For a pretty good while, VHS tapes changed the world. Basically, they were the first real home media format that put video consumption in the hands of the consumer. Before VHS, TV channel programmers basically had all of the power. TVs were just screens that picked up stations over the airwaves, and you watched what the programmers wanted you to watch. Worse still, you watched it when they wanted to you watch it. Your options were figure out which channel you wanted to hang out with, then programmers and producers did the rest.
VHS changed all of that.
With the invention of those little plastic boxes, home media viewership changed for forever. Because they were compact, easy to use, and (most importantly) affordable, families could create their own video libraries and watch whatever movies they wanted, whenever they wanted.
Producers everywhere cried themselves to sleep at their loss of cultural clout.
VHS was king for a couple of decades. From the 1970s to early 2000s, VHS was basically the only format that regular people could afford to watch home videos and movies at home. Tapes continued to get better, VCRs got cheaper, and home videos were everywhere. Blockbusters were on every corner, and trendy shirts reading “Be kind. Rewind.” were on display at practically every high school and college campus in the United States. In fact, that one phrase elicited an almost universal, technological morality, where entire moral judgments could be determined in relationships based on whether someone rewound their tapes after watching or not.
But VHS didn’t live forever. A better, newer, crisper technology arrived that knocked poor VHS off of its perch: DVDs. DVDs were more compact, had clearer picture quality, and didn’t require rewinding. As proudly awesome as VHS was for its time, it was equally quickly dispatched due to this newer, more tech-savvy technology.
DVDs overtook VHS tapes in sales in 2002, and VHS never recovered. Once DVDs and DVD players became more affordable, there was really no reason to ever watch a VHS tape again. And so VHSs were relegated to boxes in closets everywhere, never to return again.
If I’m honest, I don’t miss VHSs at all. They were bulky, VCRs were annoying, and rewinding and fast forwarding were basically torture. You couldn’t pause them without giant lines in the middle of the TV, and there was some feature on VCRs called tracking. I still don’t know what that means because I never used it.

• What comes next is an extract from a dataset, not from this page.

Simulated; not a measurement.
{"formula": "MgBeTe2", "space_group": "Pmn2_1", "property": "Raman spectrum", "method": {"name": "harmonic modes at Γ, from force constants by displacements in r²SCAN+rVV10, and Born charges and Raman tensors by perturbation theory in r²SCAN, with Placzek's formula for a powder's areas at 532 nm and 300 K, off resonance", "program": "The DFT code, with our own scripts for the modes, their symmetries and their areas", "known_error": "In our tests on 40 insulators, half of 110 measured Raman lines were met within 1.4%, and nine in ten within 7%; the line of largest area was the one that is measured strongest in 8 of 10 crystals (whose spectra we took from memory), and no efficiency was set against a measured one."}, "notes": ["Strongest means of largest area. Widths aren't calculated, and a narrow line may stand taller.", "Only a few kinds of bond are examined in naming a mode's motion, so it may also stretch others.", "Polar modes are given at their transverse frequencies, with only the Raman area that is scattered within about 15 cm⁻¹ of those. Their longitudinal and oblique waves scatter at other frequencies, and are left out of the lines, the total and the shares.", "Stability away from Γ wasn't calculated.", "The values leave out spin–orbit coupling.", "The remaining notes are on the crystal's structure and ground state.", "The gap in r²SCAN+rVV10 is typically 20 to 30% too narrow, by our tests.", "With spin–orbit coupling a gap in r²SCAN+rVV10 is usually too narrow, so it needn't be nearer the real one than the gap without."], "caution": "Some of these results are doubtful; see the notes after them.", "structure": {"cell": {"a": 4.21, "b": 8.663, "c": 6.021}, "sites": [["Mg", "2a", 0, 0.1397, 0], ["Be", "2a", 0, 0.6099, 0.0027], ["Te", "2a", 0, 0.3987, 0.2755], ["Te", "2a", 0, 0.8535, 0.2079]], "relaxed_in": "r²SCAN+rVV10", "starting_structure": "a calculated one from the Alexandria database"}, "values": {"lines_allowed_by_symmetry": 21, "strongest_line_cm-1": 121, "strongest_line_percent_of_area": 39, "strongest_line_efficiency_1e-9_per_cm_per_sr": 250, "total_efficiency_1e-9_per_cm_per_sr": 650, "lines": [{"frequency_cm-1": 48, "symmetry": "A2", "area_percent_of_strongest": null, "kinetic_energy_and_motion": "Te 84%, Mg 16%"}, {"frequency_cm-1": 59, "symmetry": "B1", "area_percent_of_strongest": 6, "kinetic_energy_and_motion": "Te 90%"}, {"frequency_cm-1": 67, "symmetry": "A1", "area_percent_of_strongest": 4, "kinetic_energy_and_motion": "Te 86%"}, {"frequency_cm-1": 86, "symmetry": "A2", "area_percent_of_strongest": 3, "kinetic_energy_and_motion": "Te 94%"}, {"frequency_cm-1": 89, "symmetry": "B2", "area_percent_of_strongest": "<1", "kinetic_energy_and_motion": "Te 89%"}, {"frequency_cm-1": 101, "symmetry": "A1", "area_percent_of_strongest": 2, "kinetic_energy_and_motion": "Te 92%"}, {"frequency_cm-1": 121, "symmetry": "A1", "area_percent_of_strongest": 100, "kinetic_energy_and_motion": "Te 98%"}, {"frequency_cm-1": 123, "symmetry": "B2", "area_percent_of_strongest": "<1", "kinetic_energy_and_motion": "Te 97%"}, {"frequency_cm-1": 142, "symmetry": "B2", "area_percent_of_strongest": "<1", "kinetic_energy_and_motion": "Te 99%"}, {"frequency_cm-1": 246, "symmetry": "A2", "area_percent_of_strongest": "<1", "kinetic_energy_and_motion": "Mg 83%, Te 16%"}, {"frequency_cm-1": 248, "symmetry": "B1", "area_percent_of_strongest": 5, "kinetic_energy_and_motion": "Mg 84%, Te 16%"}, {"frequency_cm-1": 250, "symmetry": "A1", "area_percent_of_strongest": 5, "kinetic_energy_and_motion": "Mg 85%"}, {"frequency_cm-1": 262, "symmetry": "B2", "area_percent_of_strongest": 3, "kinetic_energy_and_motion": "Mg 87%"}, {"frequency_cm-1": 268, "symmetry": "A1", "area_percent_of_strongest": 7, "kinetic_energy_and_motion": "Mg 86%"}, {"frequency_cm-1": 279, "symmetry": "B2", "area_percent_of_strongest": 2, "kinetic_energy_and_motion": "Mg 89%"}, {"frequency_cm-1": 349, "symmetry": "A2", "area_percent_of_strongest": 1, "kinetic_energy_and_motion": "Be 95%; stretches Be–Te"}, {"frequency_cm-1": 382, "symmetry": "B1", "area_percent_of_strongest": 46, "kinetic_energy_and_motion": "Be 94%; stretches Be–Te"}, {"frequency_cm-1": 413, "symmetry": "A1", "area_percent_of_strongest": 12, "kinetic_energy_and_motion": "Be 95%; stretches Be–Te"}, {"frequency_cm-1": 430, "symmetry": "B2", "area_percent_of_strongest": 24, "kinetic_energy_and_motion": "Be 95%; stretches Be–Te"}, {"frequency_cm-1": 435, "symmetry": "A1", "area_percent_of_strongest": 23, "kinetic_energy_and_motion": "Be 95%; stretches Be–Te"}, {"frequency_cm-1": 474, "symmetry": "B2", "area_percent_of_strongest": 13, "kinetic_energy_and_motion": "Be 98%; stretches Be–Te"}], "optical_modes_by_where_symmetry_allows_them": {"Raman": "4A2", "Raman and infrared": "7A1 + 3B1 + 7B2"}, "mean_electronic_permittivity": 5.95}, "ground_state": {"method": "r²SCAN+rVV10", "program": "dft", "energy_above_hull_meV_per_atom": 49, "magnetic_order": "none"}, "notes_on_the_results": {"notes": ["Its lines under 50 cm⁻¹ aren't counted among the strongest, in the shares or in the efficiencies. They lie close to the laser's own line, and their areas go nearly as the inverse square of an unsure frequency. As calculated, and in percent of the strongest line above 50 cm⁻¹, the area is 2 at 48 cm⁻¹.", "In the vibration at 121 cm⁻¹, with the largest move of an atom taken as 0.1 Å, the first-order changes of length include +0.03 to +0.06 Å for Be–Te (2.45 to 2.51 Å long, and changing most at 2.46) and −0.06 to −0.05 Å for Mg–Te (2.74 to 2.79 Å long, and changing most at 2.79).", "For the three strongest lines above 50 cm⁻¹, the sites with at least 15% of the kinetic energy are: Te2 (52%) and Te1 (46%) in the A1 line at 121 cm⁻¹; Be (94%) in the B1 line at 382 cm⁻¹; Be (95%) in the B2 line at 430 cm⁻¹. An element's sites are numbered in the structure's order.", "With a least direct gap of only 2.34 eV in r²SCAN+rVV10, the Raman strengths are rough, and in our test a gap of 1.2 eV gave ZnO the wrong strongest line. They grow fast as a gap narrows, so any error in the gap shows in them, and a laser of 2.33 eV that is near the real gap, or above it, gives other strengths, by resonance."]}, "run_times": {"this_property": ["r²SCAN+rVV10 finite-difference Γ-point phonons with their ground state (8 atoms, 80 k-points): 45 s on 16 vCPUs (AMD EPYC).", "r²SCAN DFPT permittivity and Born charges with their ground state (8 atoms, 80 k-points, further k-points of its own for the field's response): 32 s on 16 vCPUs (AMD EPYC).", "r²SCAN DFPT Raman tensors and χ⁽²⁾ with their ground state (8 atoms, 72 k-points, 270-point k-mesh for the density and further k-points of its own for the field's response): 2.7 min on 16 vCPUs (AMD EPYC).", "Together these used 63 vCPU-minutes."]}}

But then again, VHS tapes represent a simpler time. There’s no morality in a DVD--aside from scratches, I suppose--whereas every interaction with a VHS tape was an engaged struggle with your own character. Would you finish the movie? If you did, would you rewind it afterwards? If not immediately, before you put it away? If not, would your sister find out it was you that left her favorite Disney movie on the end credits, track you down, and kick you in the shins? Watching a VHS tape was serious business.
The ethics of VHS might be the saddest loss of the technology. That and this hilarious Little Mermaid box. But the actual experience of watching VHS vs. DVDs? Psh, get me that DVD every day of the week.